Guess what’s the best part about Durgamati? It has horror at the core of it, suspense as a strong ingredient and drama as the driving force. However, it’s the multiple twists that fill in the entire second half that makes it truly engaging, exciting and entertaining. Though you may get some sort of inkling around the big reveal round the corner, the motive isn’t something that you can crack and that’s what makes this twist laden thriller stand out from the films that are brought out in the horror genre.
In a way, director Ashok (who has also helmed the Telugu original Bhagmathie) pays a homage of sorts to Priyadarshan as well as Abbas Mustan. While there is Bhool Bhulaiyaa set up to the film with Bhumi Pednekar in a possessed avtar a la Vidya Balan, the kind of twists and the double crosses that come are reminiscent of the patent that the Race franchise boasts of. Now imagine marrying the two styles? That’s something that Durgamati boasts of which keeps your attention on right through its two and a half hours duration.
Could the film have been for a lesser duration? Yes. Had the comedy quotient (involving three low rung cops, including a female) been totally done away with at the script stage itself, the film would not just have been shorter but also crisper. Frankly, while Durgamati maintains a big film feel for most part of it, it is these portions that are totally deviant to the core of it. Also, the flashback sequence towards the climax when the revelations around the killing are made is way too stretched. Once the fact had been stated, the director could well have wrapped it up and then moved on to the epilogue.
That said, it’s the prologue that sets the tone right for the film which has history, mythology, modern day politics, horror, ‘bhatakti aatma’ and Rs. 1800 crores worth of scam all coming together. In a usual scenario, one may have wondered if the makers are biting more than what they can chew. However, after having watched the original, it is apparent that the producers (Akshay Kumar, Vikram Malhotra, Bhushan Kumar) were convinced that the pan-India audience would gobble this out and out masala show with glee as well.
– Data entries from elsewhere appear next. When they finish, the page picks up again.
Surrogate-model predictions

Pt(001) on TiSi-ended Ti5Si3(0001) (Mn5Si3 structure) | ML-r2SCAN+rVV10 (remark: this method has passed no lab check, and failed one on pairs that react) | reversible work per unit area to separate the interface into two free surfaces: 5 J/m²
CuS(0001) on a TaSb$_2$(10$\bar{1}$) substrate | ML-r2SCAN+rVV10 | work per unit area to separate the interface into two free surfaces: 1.12 J/m²
R-3c LaCuO3(11-20) on Fd-3m LuIr2(110) | ML-r2SCAN+rVV10 | work per unit area to separate the interface into two free surfaces: 4.82 J/m²
Yb(111) on a Si$_3$Ge(110) [diamond structure (100)] substrate | ML-r2SCAN+rVV10 (remark: this method failed a lab check: work of separation) | work per unit area to separate the interface into two free surfaces: 2.27 J/m²
Al(111) deposited on V$_2$O$_5$(001) | ML-r2SCAN+rVV10 (remark: this method failed a lab check: a work of adhesion's change between two substrates) | reversible work per unit area to separate the interface into two free surfaces: 2.5 J/m²
Ge$_4$As$_2$Te$_7$(0001) on a Cs$_2$PbCl$_6$(111) substrate | ML-r2SCAN+rVV10 | work per unit area to separate the interface into two free surfaces: 0.24 J/m²
Li$_2$CeP$_2$(0001) on a rhombohedral LaAlO$_3$(0001) substrate | ML-r2SCAN+rVV10 | work per unit area to separate the interface into two free surfaces: 0.86 J/m²
Cs$_2$TeBr$_6$(111) on a SnS(100) substrate | ML-r2SCAN+rVV10 | work per unit area to separate the interface into two free surfaces: 0.25 J/m²
FeCo(110) on a Nb(111) substrate | ML-r2SCAN+rVV10 | work per unit area to separate the interface into two free surfaces: 4.28 J/m²
AlTi$_4$N$_3$(0001) on a MgTiO$_3$(0001) substrate | ML-r2SCAN+rVV10 (remark: this method failed a lab check: work of separation) | work per unit area to separate the interface into two free surfaces: 3 J/m²
ZrSi(010) on a NiSi(111) substrate | ML-r2SCAN+rVV10 | work per unit area to separate the interface into two free surfaces: 3.01 J/m²
MgCu2-type ZrW2(111) grown on orthorhombic perovskite LaCrO3(110) | ML-r2SCAN+rVV10 (remark: this method failed a lab check: work of separation) | work per unit area to separate the interface into two free surfaces: 2.88 J/m²
Pnma TiB(001) on P63/mmc Hf(0001) | ML-r2SCAN+rVV10 | work per unit area to separate the interface into two free surfaces: 4.78 J/m²
Pm-3n Nb3Sn(110) on Cmcm CaPtO3(110) | ML-r2SCAN+rVV10 (remark: this method failed a lab check: work of separation) | work per unit area to separate the interface into two free surfaces: 5.12 J/m²
Ta$_4$AlC$_3$(0001) on a Ta$_5$B$_6$(010) substrate | ML-r2SCAN+rVV10 | work per unit area to separate the interface into two free surfaces: 6.14 J/m²
Os(0001) deposited on AlF$_3$(01$\bar{1}$2) | ML-r2SCAN+rVV10 (remark: this method failed a lab check: a work of adhesion's change between two substrates) | reversible work per unit area to separate the interface into two free surfaces: 0.46 J/m²
PdCu$_3$(110) on a cubic ZnS(100) substrate | ML-r2SCAN+rVV10 (remark: this method failed a lab check: work of separation) | work per unit area to separate the interface into two free surfaces: 1.79 J/m²
LaZn$_5$(11$\bar{2}$1) on a Cu$_3$Al(100) substrate | ML-r2SCAN+rVV10 | work per unit area to separate the interface into two free surfaces: 2.79 J/m²
Ti$_4$O$_5$(101) on a ZrTe$_5$(010) substrate | ML-r2SCAN+rVV10 | work per unit area to separate the interface into two free surfaces: 1.59 J/m²
Ni$_3$Ge(100) on a TaSi$_2$(10$\bar{1}$1) substrate | ML-r2SCAN+rVV10 | work per unit area to separate the interface into two free surfaces: 5.45 J/m²
LiZnP(110) on a ThO$_2$(110) substrate | ML-r2SCAN+rVV10 | work per unit area to separate the interface into two free surfaces: 1.48 J/m²
ZrSe$_3$(001) on a GaSb(110) substrate | ML-r2SCAN+rVV10 | work per unit area to separate the interface into two free surfaces: 0.24 J/m²
TaMoN(001) on a VH$_2$(110) substrate | ML-r2SCAN+rVV10 | work per unit area to separate the interface into two free surfaces: 1.95 J/m²
La$_{10}$Si$_8$O$_3$(10$\bar{1}$0) on a Ta$_2$AlC(0001) substrate | ML-r2SCAN+rVV10 | work per unit area to separate the interface into two free surfaces: 3.24 J/m²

In comes Bhumi Pednekar, an IAS officer who has killed her boyfriend (Karan Kapadia) and is now in jail. Her mentor (Arshad Warsi), a politician with a spotless career of 35 years, finds himself in a political conspiracy where the bigwigs rope in a CBI officer (Mahie Gill) to entrap him into a crime that he may or may not have committed. Then there is a cop (Jisshu Sengupta) who has a bone to settle as well with Bhumi. With nowhere to go, the lady further finds herself all by herself in a haunted mansion which was once the legacy of THE Durgamati.
While there are usual tropes associated with horror that are embellished into the narrative of Durgamati, what makes it different from the rest of the ilk is the whole political angle. This is where the second half of the film becomes all the more interesting due to the manner in which the mystery unfolds. Also, one has to keep the thinking hat right through as well since there is a lot that risks being missed out even if five minutes of the film are skipped.
As for the actors, it was a very difficult role for Bhumi to crack and barring an instance or two (where she has to raise her dramatic pitch, something that she could improve upon), she nails it quite well during the entire narrative. Watch out for her when she gets possessed and gets into Durgamati avtar. She is present right through the narrative and keeps a solid hold.
As for Arshad, I have always maintained that he needs to be utilised in a much better way by Bollywood and thankfully he gets to play a rock solid part where he is integral to the core plot. In a serious dramatic avtar, he shows yet again how he can do something far beyond comedy too.
Another actor who deserves a lot more is Mahie. She has a major part to play and delivers a performance that stays true, though there didn’t really seem to be a need for her to play a Bengali with a made up accent. Otherwise, she is just right for the part and carries it with grace. Jisshu can be relied upon and he makes his presence felt too. Also, he gets to play andar better part than what he was saddled with in Sadak 2. Karan registers his presence in a small but important part, and while he comes across as a tough guy on screen, he could do better in the emotional scenes.
All in all, Durgamati turns out to be one of those rare films (especially in the current times) that you can watch it comfortably with your family. Play it on and you won’t be disappointed.